Edit: I've been messing around with Mathematica and I've been able to simulate up to $10^7$ and generate some plots of the distributions (seen below). The width is slightly skew due to each step $c$ having a different max number of nodes, however we can still see the shape of the plot well. plot

where the solid lines are approximations using the Gaussian curve,

$$ \frac{A}{\sqrt{2\pi}\sigma} e^{\frac{-(x-x_0)^2}{2\sigma^2}} ,$$

$c=11 \to (A=1.00334,\, x_0=15.5507, \, \sigma=6.37225)$, $c=10 \to (A=1.00428,\, x_0=13.0468, \, \sigma=5.50204)$, $c=9 \to (A=1.0053,\, x_0=10.8424, \, \sigma=4.68556)$, $c=7 \to (A=1.01089,\, x_0=7.25233, \, \sigma=3.33195)$, $c=5 \to (A=1.02033,\, x_0=4.58044, \, \sigma=2.22072)$.

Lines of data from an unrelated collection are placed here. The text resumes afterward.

According to Boltzmann equation in r2SCAN+rVV10, Cd<sub>3</sub>SeS<sub>2</sub> (Cmc2<sub>1</sub>) (temperature: 300) has a mean lattice thermal conductivity at 300 K by the Boltzmann equation in r2SCAN of 5.62 W/(m K), a lattice thermal conductivity in its worst direction at 300 K by the Boltzmann equation in r2SCAN of 5.23 W/(m K), a ratio of the best direction's lattice thermal conductivity to the worst's at 300 K by the Boltzmann equation in r2SCAN of 1.18, a mean width of the phonons, as a share of their frequency, at 300 K by the Boltzmann equation in r2SCAN of 1.75 % and a share of the lattice thermal conductivity that is tunnelling between modes at 300 K by the Boltzmann equation in r2SCAN of 2.28 %. According to Boltzmann equation in r2SCAN, CdBeSe<sub>2</sub> (I-42d) (temperature: 300) has a mean lattice thermal conductivity at 300 K by the Boltzmann equation in r2SCAN of 7.11 W/(m K), a lattice thermal conductivity in r2SCAN at 300 K in the worst direction of 6.29 W/(m K), a ratio of the lattice thermal conductivity in r2SCAN at 300 K in the best direction to that in the worst of 1.19, a mean width of the phonons, as a share of their frequency, in r2SCAN at 300 K of 0.9 % and a share of the lattice thermal conductivity that is tunnelling between modes at 300 K by the Boltzmann equation in r2SCAN of 1.57 %. According to Boltzmann equation in r2SCAN+rVV10, CdIn<sub>2</sub>SnP<sub>4</sub> (I-42m) (temperature: 300) has a mean lattice thermal conductivity at 300 K by the Boltzmann equation in r2SCAN of 26.33 W/(m K), a lattice thermal conductivity in its worst direction at 300 K by the Boltzmann equation in r2SCAN of 25.98 W/(m K), a ratio of the best direction's lattice thermal conductivity to the worst's at 300 K by the Boltzmann equation in r2SCAN of 1.02, a mean width of the phonons, as a share of their frequency, at 300 K by the Boltzmann equation in r2SCAN of 0.37 % and a share of the lattice thermal conductivity that is tunnelling between modes at 300 K by the Boltzmann equation in r2SCAN of 0.32 %. At the Boltzmann equation in r2SCAN level, DyPaO4 (I41/amd) (temperature: 300) shows a mean lattice thermal conductivity at 300 K by the Boltzmann equation in r2SCAN of 9.93 W/(m K), a lattice thermal conductivity in its worst direction at 300 K by the Boltzmann equation in r2SCAN of 9.86 W/(m K), a ratio of the best direction's lattice thermal conductivity to the worst's at 300 K by the Boltzmann equation in r2SCAN of 1.02, a mean width of the phonons, as a share of their frequency, in r2SCAN at 300 K of 2.5 % and a share of the lattice thermal conductivity that is tunnelling between modes at 300 K by the Boltzmann equation in r2SCAN of 8.00 %. At the Boltzmann equation in r2SCAN+rVV10 level, MgAg2SiTe4 (I-4, No. 82) (temperature: 300) shows a mean lattice thermal conductivity at 300 K by the Boltzmann equation in r2SCAN of 0.82 W/(m K), a lattice thermal conductivity in its worst direction at 300 K by the Boltzmann equation in r2SCAN of 0.77 W/(m K), a ratio of the best direction's lattice thermal conductivity to the worst's at 300 K by the Boltzmann equation in r2SCAN of 1.09, a mean width of the phonons, as a share of their frequency, in r2SCAN with dispersion forces at 300 K of 4.1 % and a share of the lattice thermal conductivity that is tunnelling between modes in r2SCAN with dispersion forces at 300 K of 11.23 %. According to Boltzmann equation in r2SCAN, MgAl<sub>2</sub>GeN<sub>4</sub> (Pmn2<sub>1</sub>) (temperature: 300) has a mean lattice thermal conductivity at 300 K by the Boltzmann equation in r2SCAN of 89.87 W/(m K), a lattice thermal conductivity in its worst direction at 300 K by the Boltzmann equation in r2SCAN of 82.98 W/(m K), a ratio of the best direction's lattice thermal conductivity to the worst's at 300 K by the Boltzmann equation in r2SCAN of 1.13, a mean width of the phonons, as a share of their frequency, at 300 K by the Boltzmann equation in r2SCAN of 0.29 % and a share of the lattice thermal conductivity that is tunnelling between modes at 300 K by the Boltzmann equation in r2SCAN of 0.23 %. According to Boltzmann equation in r2SCAN, TaCoCa2O6 (P21/m, No. 11) (temperature: 300) has a mean lattice thermal conductivity at 300 K by the Boltzmann equation in r2SCAN of 7.20 W/(m K), a lattice thermal conductivity in its worst direction at 300 K by the Boltzmann equation in r2SCAN of 6.67 W/(m K), a ratio of the best direction's lattice thermal conductivity to the worst's at 300 K by the Boltzmann equation in r2SCAN of 1.14, a mean width of the phonons, as a share of their frequency, at 300 K by the Boltzmann equation in r2SCAN of 1.79 % and a share of the lattice thermal conductivity that is tunnelling between modes at 300 K by the Boltzmann equation in r2SCAN of 7.09 %. According to Boltzmann equation in r2SCAN, ZrSnO4 (P2/c) (temperature: 300) has a mean lattice thermal conductivity at 300 K by the Boltzmann equation in r2SCAN of 12.39 W/(m K), a lattice thermal conductivity in r2SCAN at 300 K in the worst direction of 10.0 W/(m K), a ratio of the best direction's lattice thermal conductivity to the worst's at 300 K by the Boltzmann equation in r2SCAN of 1.41, a mean width of the phonons, as a share of their frequency, at 300 K by the Boltzmann equation in r2SCAN of 1.35 % and a share of the lattice thermal conductivity that is tunnelling between modes at 300 K by the Boltzmann equation in r2SCAN of 3.08 %. At the Boltzmann equation in r2SCAN level, Cu<sub>3</sub>TaTe<sub>2</sub>Se<sub>2</sub> (Cmm2) (temperature: 300) shows a mean lattice thermal conductivity at 300 K by the Boltzmann equation in r2SCAN of 4.20 W/(m K), a lattice thermal conductivity in its worst direction at 300 K by the Boltzmann equation in r2SCAN of 4.03 W/(m K), a ratio of the best direction's lattice thermal conductivity to the worst's at 300 K by the Boltzmann equation in r2SCAN of 1.08, a mean width of the phonons, as a share of their frequency, at 300 K by the Boltzmann equation in r2SCAN of 1.58 % and a share of the lattice thermal conductivity that is tunnelling between modes at 300 K by the Boltzmann equation in r2SCAN of 1.18 %. According to Boltzmann equation in r2SCAN+rVV10, Zn<sub>5</sub>In<sub>2</sub>Te<sub>8</sub> (C2) (temperature: 300) has a mean lattice thermal conductivity at 300 K by the Boltzmann equation in r2SCAN of 4.58 W/(m K), a lattice thermal conductivity in its worst direction at 300 K by the Boltzmann equation in r2SCAN of 3.35 W/(m K), a ratio of the best direction's lattice thermal conductivity to the worst's at 300 K by the Boltzmann equation in r2SCAN of 1.60, a mean width of the phonons, as a share of their frequency, at 300 K by the Boltzmann equation in r2SCAN of 1.01 % and a share of the lattice thermal conductivity that is tunnelling between modes at 300 K by the Boltzmann equation in r2SCAN of 2.35 %. According to Boltzmann equation in r2SCAN, ordered Ga<sub>0.5</sub>Al<sub>0.5</sub>N (Pna2<sub>1</sub>) (temperature: 300) has a mean lattice thermal conductivity at 300 K by the Boltzmann equation in r2SCAN of 110.50 W/(m K), a lattice thermal conductivity in its worst direction at 300 K by the Boltzmann equation in r2SCAN of 107.70 W/(m K), a ratio of the best direction's lattice thermal conductivity to the worst's at 300 K by the Boltzmann equation in r2SCAN of 1.04, a mean width of the phonons, as a share of their frequency, in r2SCAN at 300 K of 0.3 % and a share of the lattice thermal conductivity that is tunnelling between modes at 300 K by the Boltzmann equation in r2SCAN of 0.13 %. According to Boltzmann equation in r2SCAN, AlTa<sub>2</sub>O<sub>6</sub> (Cmmm) (temperature: 300) has a mean lattice thermal conductivity at 300 K by the Boltzmann equation in r2SCAN of 10.97 W/(m K), a lattice thermal conductivity in its worst direction at 300 K by the Boltzmann equation in r2SCAN of 10.13 W/(m K), a ratio of the best direction's lattice thermal conductivity to the worst's at 300 K by the Boltzmann equation in r2SCAN of 1.16, a mean width of the phonons, as a share of their frequency, in r2SCAN at 300 K of 1.9 % and a share of the lattice thermal conductivity that is tunnelling between modes at 300 K by the Boltzmann equation in r2SCAN of 4.15 %. According to Boltzmann equation in r2SCAN, MgBe<sub>2</sub>Se<sub>3</sub> (Cmc2<sub>1</sub>) (temperature: 300) has a mean lattice thermal conductivity at 300 K by the Boltzmann equation in r2SCAN of 20.16 W/(m K), a lattice thermal conductivity in its worst direction at 300 K by the Boltzmann equation in r2SCAN of 18.37 W/(m K), a ratio of the best direction's lattice thermal conductivity to the worst's at 300 K by the Boltzmann equation in r2SCAN of 1.15, a mean width of the phonons, as a share of their frequency, in r2SCAN at 300 K of 0.6 % and a share of the lattice thermal conductivity that is tunnelling between modes in r2SCAN at 300 K of 0.62 %. At the Boltzmann equation in r2SCAN level, zinc-blende GaP (F-43m) (temperature: 300, grain: 1) shows a mean lattice thermal conductivity at 300 K by the Boltzmann equation in r2SCAN of 102.07 W/(m K), a lattice thermal conductivity in its worst direction at 300 K by the Boltzmann equation in r2SCAN of 102.07 W/(m K), a ratio of the best direction's lattice 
1. clean GaN(10-10), with one Sc atom in the nearest like top site that isn't bonded to the site, reaction NH3(g) → NH2* + H* (dissociative adsorption; NH2 goes to the Ga atom and H to the N atom) at two bonded surface atoms (bare Ga and bare N), 1.32 nm² cell: r²SCAN+rVV10 N-Ga distance at the transition state (a bond that the reaction forms) 2.01 Å, H-N distance at the transition state (a bond that the reaction forms) 1.42 Å, N-H distance at the transition state (a bond that the reaction breaks) 1.25 Å, lower bound on the transition state's imaginary frequency 1319 cm-1
2. clean GaN(10-10), Cl atom (in ClH2Si; bonded to Si, and to Ga of the surface) of reacted SiH2Cl2 (split into ClH2Si (on Ga and N) and Cl (on Ga)), surface concentration Γ = 1.01 nm⁻²: PBEsol ΔSCF on r²SCAN+rVV10 geometries (remark: its lab check passed, but had no case like this; other products may be lower) core-level Cl 2p3/2 binding energy (from the vacuum level of the adsorbate-free surface, calibrated to one measured line) 205.10 eV
3. clean Ru(0001), F atom (in F3W; bonded to W) of the adsorbed product of the step WF4* → WF3* + F* (earlier: WF6 dissociates at its bond to F, then the fragment gives F to the face), surface concentration Γ = 0.99 nm⁻²: RPBE ΔSCF on r²SCAN+rVV10 geometries (remark: its lab check passed, but had no case like this; the product may have lower forms) core-level F 1s binding energy (from the Fermi level, calibrated to one measured line) 683.61 eV
4. gaseous Co(NH2)⁺, quartet, cation of: amidocobalt: r²SCAN-D4//ωB97X-D3(BJ) (remark: the doublet is spin-contaminated, so the true gap may differ much) electronic energy of the doublet relative to the quartet 0.48 eV
5. the transition state of the gas-phase reaction SiCl(CH3)3 + Si(OH)2(OSiH3)2 → Si(CH3)3(OSi(OH)(OSiH3)2) + HCl, singlet path; second reactant: a molecular model of a geminal silanol; surface modeled: silica: ωB97X-D3(BJ) Si-Cl distance (breaking bond) 2.51 Å, Si-Cl Mayer bond order (breaking bond) 0.57, H-O distance (breaking bond) 0.98 Å, H-O Mayer bond order (breaking bond) 0.84, Si-O distance (forming bond) 2.00 Å, Si-O Mayer bond order (forming bond) 0.55
6. O_i in a-InGaZnO$_4$, at a site where it rests at charge 0 as a peroxide ion, with O bonded to Ga at 1.98 Å, Zn at 2.23 Å, In at 2.25 Å, and O bonded to Ga at 1.97 Å, Zn at 2.43 Å, Fermi level at the conduction band minimum, against ½O2: HSE06 (relaxed in HSE06) (remark: a learned potential made the glass; not checked against measurements, and a related check on crystals missed; one site in one model) formation energy (charge 0) 1.22 eV, formation energy (charge -1) -0.10 eV, formation energy (charge -2) -1.54 eV
7. interstitial H near the interface of SiO$_2$ on the polar faces of 4H-SiC, 1.6 Å into the amorphous SiO2 from interface 1, the Si face, (0001), of 4H-SiC against SiO2, bonded to 1 O at charge +1, bonded to 1 Si at charge -1, Fermi level at the VBM of 4H-SiC, against H2 molecules: HSE06 (remark: one site in one model; the H stays a proton, with its electrons on the stack's own atoms; not checked against measurements) formation energy (charge 0) 2.28 eV
8. dissociative electron attachment to gas-phase InH$_3$(AsH$_3$) yielding InH$_2$(AsH$_3$)⁻ + H: B2GP-PLYP-D3(BJ)//ωB97X-D3(BJ) (remark: not checked against measurements) thermochemical threshold energy at 0 K 1.75 eV
9. short-circuited Mo(110)/wurtzite Al$_{0.75}$Sc$_{0.25}$N(0001)/Mo(110) capacitor, 8 cation planes thick, ordered alloy with zigzag chains of the rarer cation, bcc Mo strained to fit the film, abrupt single-domain model, planes counted from the interface that the polarization points away from: r²SCAN+rVV10 (remark: not checked against measurements; the electrode is strained by up to 6.3%) density of states at the Fermi level in cation plane 7 0.0086 per eV per cation, density of states at the Fermi level in cation plane 8 0.048 per eV per cation
10. a-Ta$_2$O$_5$ (4.7 OH/nm²), reaction C2H3O2* + H2O → AcOH + OH* at a full inhibitor layer of acetic acid (bound by AcOH + OH* → C2H3O2* + H2O; 3.9 per nm²), supercell area 1.27 nm², p$_{gas}$ = 10 Pa: transition-state theory on rev-vdW-DF2//r²SCAN+rVV10 (remark: r2SCAN+rVV10 missed its lab check on layers' densities and losses; one patch of a glass that a learned potential made; the reference surface relaxed to a lower form; the slab has a lower form) Arrhenius activation energy of desorption of the gaseous product (250 °C) 1.29 eV, log10 of the rate constant of desorption of the gaseous product in s⁻¹ (250 °C) 5.5, log10 of the reaction probability per collision (250 °C) -4.2
11. (0001) surface of β-Si$_3$N$_4$ bearing 6.0 NH$_2$ and 6.0 NH per square nanometer, band of the bend of NH bonded to two Si (the 2nd highest in wavenumber of 3 such; one mode per cell) at the reacting site after the step N-H* + SiMe3Cl → N-SiMe2Cl* + CH4, lateral cell size 1.5 nm²: PBEsol (remark: such values missed their lab check in r2SCAN+rVV10; the product may have lower forms) harmonic wavenumber 1190 cm-1
12. clean W(110), reaction MoCl5 → MoCl4* + Cl* at a full inhibitor layer of p-toluidine (bound by toluidine → C7H8N* + ½ H2; 2.0 per nm²), supercell area 1.48 nm², p$_{gas}$ = 10 Pa: transition-state theory on rev-vdW-DF2//r²SCAN+rVV10 (remark: not checked against measurements; each molecule is taken to wait as the bound ion; the adsorbed precursor is ionized, so this holds only at about one per cell; the inhibitors move aside, over an unknown barrier; with estimated vibrations) Arrhenius activation energy of the reaction from the adsorbed state (400 °C) 2.84 eV, log10 of the rate constant of the reaction from the adsorbed state in s⁻¹ (400 °C) -9.9, log10 of the forward rate per site in s⁻¹, ignoring the reverse reaction (400 °C) -9.9
13. gaseous AsH2(OSiMe3)⁻, doublet, anion of: (trimethylsiloxy)arsine: ωB97X-D3(BJ) Hirshfeld charge on the As atom -0.15 e, Hirshfeld charge on each lone H on the central As -0.05 e, Hirshfeld charge on the trimethylsiloxo ligand -0.74 e, Hirshfeld spin population on the As atom 0.74, Hirshfeld spin population on each lone H on the central As 0.02, Hirshfeld spin population on the trimethylsiloxo ligand 0.22
14. a-In–Ga–Zn–O with cation ratio In:Ga:Zn = 2:1:2, In atom (bonded to 6 O; 3.59 Å from the defect) at an O vacancy holding two H (charge 0; as two H on metals; the missing O was bonded to 3 In and 1 Ga; nearest metals Ga at 1.9 Å, In at 2.3 Å, In at 2.6 Å, In at 2.6 Å and Ga at 3.3 Å): r2SCAN (remark: such values missed their lab check, which had only other elements; a learned potential made the glass; the sign means little, as η is near 1) quadrupole coupling C_Q of ¹¹⁵In 118 MHz, field-gradient asymmetry η 1
15. gaseous Co(CO)4, p = 10 Pa, p(N$_2$) = 100 Pa: ωB97M-V//PBE0-D3(BJ) (remark: not checked against measurements; unsure, as CCSD(T) disagrees) log10 of the equilibrium fraction of formula units that are monomers (100 °C) 0.0, log10 of the equilibrium fraction of formula units that are monomers (200 °C) 0.0, log10 of the equilibrium fraction of formula units that are monomers (300 °C) 0.0, log10 of the equilibrium fraction of formula units that are monomers (400 °C) 0.0
16. free-standing ZrO$_2$ slab (parent phase: non-polar orthorhombic Pbcn, orientation: (110), cation layers: 4), indexed with a = 5.0 Å, b = 5.6 Å, c = 5.2 Å, coverage of 2 H$_2$O per 39 Å² on each surface: r²SCAN+rVV10 (remark: not checked against measurements; the Pbcn crystal isn't quite a minimum; it may have no barrier to the lower form; only metastable) surface stress along the cell's 5.18 Å edge (positive if tensile) 3.08 N/m, surface stress perpendicular to the cell's 5.18 Å edge (positive if tensile) 4.34 N/m, magnitude of the shear surface stress along the cell's 5.18 Å edge 0.93 N/m
17. the gas-phase reaction Si(NMe2)3(Me-amd) → Si(NMe2)3 + Me-amd, Me-amd: N,N'-dimethylacetamidinato: ωB97M(2)//PBE0-D3(BJ) (remark: not checked against measurements) bond dissociation enthalpy at 298 K 422.0 kJ/mol
18. gas-phase dissociation Hf(NH2)2(NMe2)2 → Hf(NH2)2(NMe2) + NMe2: B2GP-PLYP-D3(BJ)//ωB97X-D3(BJ) (remark: not checked against measurements) bond dissociation energy at 0 K 4.14 eV
19. the reaction Al(N(CH3)2)2(Cp)* → Al(N(CH3)2)(Cp)* + N(CH3)2* on Al/Rh-terminated RhAl(110): r²SCAN+rVV10//rev-vdW-DF2 (remark: the same calculation in rev-vdW-DF2 missed its lab check) activation barrier from the adsorbed reactant 1.11 eV, energy of the transition state relative to the gas-phase reactant -2.25 eV
20. aqueous-phase reaction SiH$_2$(OH)-Si(SiH$_3$)(GeH$_3$)$_2$ + HF$_2$⁻ (Si–Si cleavage, SiGe cluster model), 3 additional explicit water molecules, 1 M etchant, associative mechanism: B3LYP-D4/C-PCM (remark: this method missed its lab check) Gibbs energy rise at 25 °C (between the two points that set ωB97M-V's barrier) 54.9 kJ/mol
21. trigonal Al$_3$Cu$_2$ (space group No. 164), after r2SCAN structural relaxation: HSE06 mean Fermi velocity 12.3 ×10⁵ m/s
22. CHC(O)CF(O)O* → CHCO* + OCFO* on Cu(111): rev-vdW-DF2 (remark: not checked against measurements) reaction energy (each species adsorbed separately) -1.49 eV
23. gas-phase dissociative ionization e⁻ + SiMe2(NMe2) → SiMe2⁺ + NMe2 + 2 e⁻: B2GP-PLYP-D3(BJ)//ωB97X-D3(BJ) (remark: not checked against measurements) thermochemical threshold energy at 0 K 10.60 eV
24. porous organosilicate glass (SiCOH) with two methyl groups to three Si (modelled as Si27C18O45H54), reaction Si-O + NH3 → Si-NH2 + H-O of one molecule with one Si-O bond, at one 1.63 Å bond picked for a low product, with the attacked Si bonded to 3 O and 1 C, and the leaving O to 2 Si at an angle of 138° to the bond, in the product: r²SCAN+rVV10 (remark: the glass is a bond-switching model) distance from the attacked Si to the leaving O 3.66 Å, distance from the attacked Si to the molecule's N 1.74 Å, distance from the molecule's N to the transferred H 1.80 Å, distance from the leaving O to the transferred H 0.99 Å
25. gaseous MgCl(OH), name: chloro(hydroxo)magnesium: ωB97X-D3(BJ) Mg-Cl distance 2.176 Å, Mg-O distance 1.753 Å, Cl-Mg-O angle 180 degrees
26. gas-phase dissociative electron attachment e⁻ + NHiPr → NiPr⁻ + H, parent molecule: isopropylaminyl radical: PBE0-D3(BJ)//ωB97X-D3(BJ) (remark: not checked against measurements) thermochemical threshold energy at 0 K 3.33 eV
27. initially bare cubic TaN(100), after adsorbing 7.8 Cl per nm², 0.77 nm² cell: r²SCAN+rVV10 (remark: r2SCAN+rVV10's magnetism here may be an artefact; the starting surface has a lower form) number of broken back bonds in the cell 0.0
28. gaseous WMe, name: methyltungsten: binary-encounter-Bethe (BEB) theory on Hartree-Fock orbitals with an ωB97M-V threshold (remark: not checked against measurements; Hartree-Fock's electronic state may differ from DFT's) electron-impact ionization rate coefficient (Maxwellian electrons, kT = 2 eV) 9.3e-16 m³/s, electron-impact ionization rate coefficient (Maxwellian electrons, kT = 3 eV) 5.1e-15 m³/s, electron-impact ionization rate coefficient (Maxwellian electrons, kT = 5 eV) 2.4e-14 m³/s, electron-impact ionization rate coefficient (Maxwellian electrons, kT = 10 eV) 9.3e-14 m³/s
29. antipolar Pbca-ZrO$_2$ with 3.12% of the host cations replaced by magnesium and 1.56% of the oxygen sites left vacant to compensate, coherent with the (001) plane of the polar phase at 0% biaxial strain, in its own most stable orientation, one SQS supercell (Zr$_{31}$MgO$_{63}$): r²SCAN+rVV10 (remark: not checked against measurements) energy relative to the polar Pca21 film -9.3 meV per formula unit
30. a-SiO$_2$ (4.1 OH/nm²), reaction Mo(CO)6 → Mo(CO)5* + CO at a full inhibitor layer of butylphosphonic acid (bound by BuPO3H2 + OH* → PC4H10O3* + H2O; 3.4 per nm²), lateral cell area: 1.45 nm²: optB88-vdW//r²SCAN+rVV10 (remark: not checked against measurements; one patch of a glass that a learned potential made; the slab has a lower form) reaction energy (from the separated reactants to the adsorbed products) 1.41 eV, reaction energy (from the separated reactants to the separated products) 1.67 eV
31. short-circuited TiN(001)/PbTiO$_3$(001)/TiN(001) heterostructure with PbTiO$_3$ in the tetragonal P4mm phase, 16 cation planes thick, ending in TiO2 below and PbO above, rock-salt TiN strained to fit the film, abrupt single-domain model: r²SCAN+rVV10 (remark: not checked against measurements; the electrode is strained by up to 8.1%) energy difference between the polarities (polarized up minus down) 1.88 J/m²
32. SiFCH$_3$(ads) → CH$_3$(ads) + SiF(ads) on C49-TiSi$_2$(021) (Si termination, a < c < b): optB88-vdW//rev-vdW-DF2 (remark: not checked against measurements) reaction energy (each species adsorbed separately) -0.30 eV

It's interesting that it's close to a Gaussian distribution, however I'm not sure if this helps in finding a closed form. Maybe one could define $f : \mathbb N \to \mathbb R^3$, which maps $c$ to $A$, $x_0$, and $\sigma$. How one would go about this? My only idea is to calculate $A$, $x_0$, and $\sigma$ a considerable number more times and try to fit the data with Mathematica. I've shown the general trend of the data here.

1

There are 1 best solutions below

0
On BEST ANSWER

Here's a partial answer.

Let $\mathsf{Picks}(n,k)$ denote the set of all $k$-element subsets of $[1,\ldots n]$. Let $\mathsf{Sums}(n,k)$ denote the set of all $k$-element ordered lists of nonnegative integers whose sum is $n$.

Finally, let $F(m,n)$ denote the probability that the tree has exactly $m$ nodes at step $n$. Because the root node produces at most one scaled copy of itself at each time step, we can write $F(m,n)$ as a recursive relation:

$$F(m,n) = \sum_{a = 0}^m \sum_{\vec{b} \in \mathsf{Picks}(n,a)} \sum_{\vec{c}\in\mathsf{Sums}(a, m-a-1)} \prod_{i=1}^a \frac{1}{2} F(c_i + 1, n-b_i).$$

This is because we can view the generation process as follows:

  1. Determine the number $a$ of immediate children the root node will produce after $m$ time steps.
  2. Determine at what times $\vec{b}$ the children will occur.
  3. Determine how many total descendants $\vec{c}$ each child will have, ensuring that the total number of nodes $1 + a + \sum_i c_i$ adds up to the desired total $m$.
  4. Determine the probability that each subtree yields exactly that number of descendants in the time it has. In our model, this probability is a 1/2 scale version of the overall probability function $F$.

Here's another way of looking at the problem, which might help lead to a closed-form solution:

You can view each tree as a polynomial $P(x) = a_1 x + a_2 x^2 + a_3 x^3 + \ldots$, where $a_{k+1}$ is the number of nodes at level $k$. If you do, then $P(1)$ is the total number of nodes in the tree, and $P(\frac{1}{2})$ is the expected number of nodes that will be added in the next time step.


Actually, using the formula mentioned above, you can get a computer program to collect like terms so that it will tell you the coefficients of

$$F(m,n) = \sum_{a,b} \beta_{a,b}F(a,b).$$

I will have to double-check my work, but when I write such a program, the coefficients seem very much like elements of Pascal's triangle— which would explain the Gaussian curves. (The normalized rows of Pascal's triangle approach a Gaussian distribution as the row becomes large.)

Specifically, assuming I've done my math correctly, it seems that something very much like the following occurs:

$$F(m, n) \equiv \frac{1}{2}\sum_{i=1}^{m-1} \sum_{j=1}^n {{m-i+1} \choose m-i-2}F(i,j)$$

which gives exactly the results you would expect when, for example, the number of nodes exceeds the maximum $2^{\text{# nodes}}$. It might even be possible to expand the definitions of $F(i,j)$ here completely so as to get an explicit closed-form solution.